First of all, Brand24 tracks mentions from all popular social media channels: Facebook, Instagram, Twitter, TikTok, YouTube – we have them all. And you need to follow these channels to find influencers.

Screenshot of Brand24 with mentions for #TeamBMW.

Secondly, each mention shown in Brand24 dashboard has an influencer score – our original metric that shows how relevant and popular the source is to your targeted keyword.

Another useful feature is the sentiment analysis tool, which pinpoints positive and negative mentions. This way you can identify micro-influencers that already like your brand or market niche.

Brand24 costs $49/month, but why won’t you try our 14-day trial? No need to share your card yet.

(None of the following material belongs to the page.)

We ran r2SCAN+rVV10 on Cs₄TlCa₃Br₁₂ (space group Im3̄m, no. 229) and found that its shortest Ca–Br bond length is 2.81 angstrom, its shortest Tl–Br bond length is 2.88 angstrom and its shortest Cs–Br bond length is 4.02 angstrom. When CsBaPO₄ (space group P2₁/m, no. 11) is calculated with r2SCAN meta-GGA, the shortest P–O bond length is 1.54 angstrom, the shortest Ba–O bond length is 2.70 angstrom and the shortest Cs–O bond length is 3.05 angstrom. When CsCuAm2Se4 (space group Cmcm) is calculated with r2SCAN+rVV10, the shortest Cu–Se bond length is 2.42 angstrom, the shortest Am–Se bond length is 2.88 angstrom and the shortest Cs–Se bond length is 3.46 angstrom. When Sr₂Ag₆ZnIn (space group C2/m, no. 12) is calculated with r2SCAN meta-GGA, the shortest Ag–Zn bond length is 2.60 angstrom, the shortest Ag–In bond length is 2.77 angstrom and the shortest Sr–Ag bond length is 3.36 angstrom. We ran r2SCAN meta-GGA on CaEu₄F₁₀ (space group Immm, no. 71) and found that its shortest Ca–F bond length is 2.37 angstrom and its shortest Eu–F bond length is 2.49 angstrom. When CdCoP₂O₇ (space group P1, no. 1) is calculated with r2SCAN+U, the shortest P–O bond length is 1.51 angstrom, the shortest Co–O bond length is 2.08 angstrom and the shortest Cd–O bond length is 2.21 angstrom. We ran r2SCAN meta-GGA on DyNi₄As₂ (space group P4₂/mnm, no. 136) and found that its shortest Ni–As bond length is 2.38 angstrom and its shortest Dy–As bond length is 2.87 angstrom. When MnPd₄ (space group I4/m, no. 87) is calculated with r2SCAN meta-GGA, the shortest Mn–Pd bond length is 2.75 angstrom and the smallest palladium–palladium separation d_min is 2.75 angstrom. When Y₂ZnGa₃ (space group Fmmm, no. 69) is calculated with r2SCAN meta-GGA, the shortest Zn–Ga bond length is 2.47 angstrom and the shortest Y–Ga bond length is 3.12 angstrom. When LaAg₆Zn₆ (space group Immm, no. 71) is calculated with r2SCAN meta-GGA, the smallest zinc–zinc separation d_min is 2.56 angstrom, the shortest Ag–Zn bond length is 2.69 angstrom, the smallest silver–silver separation d_min is 2.75 angstrom and the shortest La–Ag bond length is 3.22 angstrom. We ran r2SCAN meta-GGA on Y₅TaN₆ (space group C2/m, no. 12) and found that its shortest Ta–N bond length is 2.22 angstrom and its shortest Y–N bond length is 2.38 angstrom. We ran r2SCAN meta-GGA on AgSn₄ (space group P4/nbm, no. 125) and found that its shortest Ag–Sn bond length is 2.92 angstrom.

Try Brand24 media monitoring tool for free and find micro-influencers in your market niche.

Awario

Awario is a very similar tool to Brand24. It’s a little bit cheaper ($39/month), but at the same time it can be considered more basic.

Screenshot of Awario dashboard.

If you want to learn more about the differences, we prepared a longer text on Brand24 as an Awario alternative.

Upfluence

All-in-one influencer marketing platform Upfluence allows you to find and connect with influencers around the world.

This tool is useful in terms of managing your influencer marketing campaign, because it has a built-in payment system for affiliates. It also features automated outreach system, way to maintain contact with influencers, and means to calculate campaigns ROI.

Upfluence offers three pricing models (Growth, Scale, Enterprise), but unfortunately doesn’t share the costs online. They are calculated individually.

Read more: Looking for the right influencers can be difficult and time-consuming. That’s why we prepared a longer article on how to find influencers.

Micro-influencer marketing: pros and cons

Let’s quickly sum up the micro-influencer campaign idea.

Advantages

  • The ability to reach a specific target audience.
  • Relatively cheaper than working with celebrities.
  • Possible high engagement rate.
  • Possibility to engage in stronger relationships with brand ambassadors.

Disadvantages

  • Relatively low traffic in terms of volume.
  • Limited audience.
  • Harder to find than macro-influencers.

As you can see there are some advantages as well as a few downsides, as usual. Micro-influencing can boost your digital marketing campaigns, but the ultimate decision is up to you.

That’s a wrap

Now you know who micro-influencers are, what tools you can use to find influencers, and what are the pros and cons while working with micros. You know that both big brands and small businesses can benefit from influencer marketing.

Here are some key points you should take from this article:

  1. Micro-influencers are people with small follower numbers (10k-50k for Instagram).
  2. Micro-influencers tend to generate small, but quality engagement on their posts.
  3. There are no fixed prices for working with micros. Everything boils down to your budget and personalized rates.
  4. There are simple and advanced tools to find influencers.

The question is – are you ready to increase brand awareness with personalized content prepared by influencers?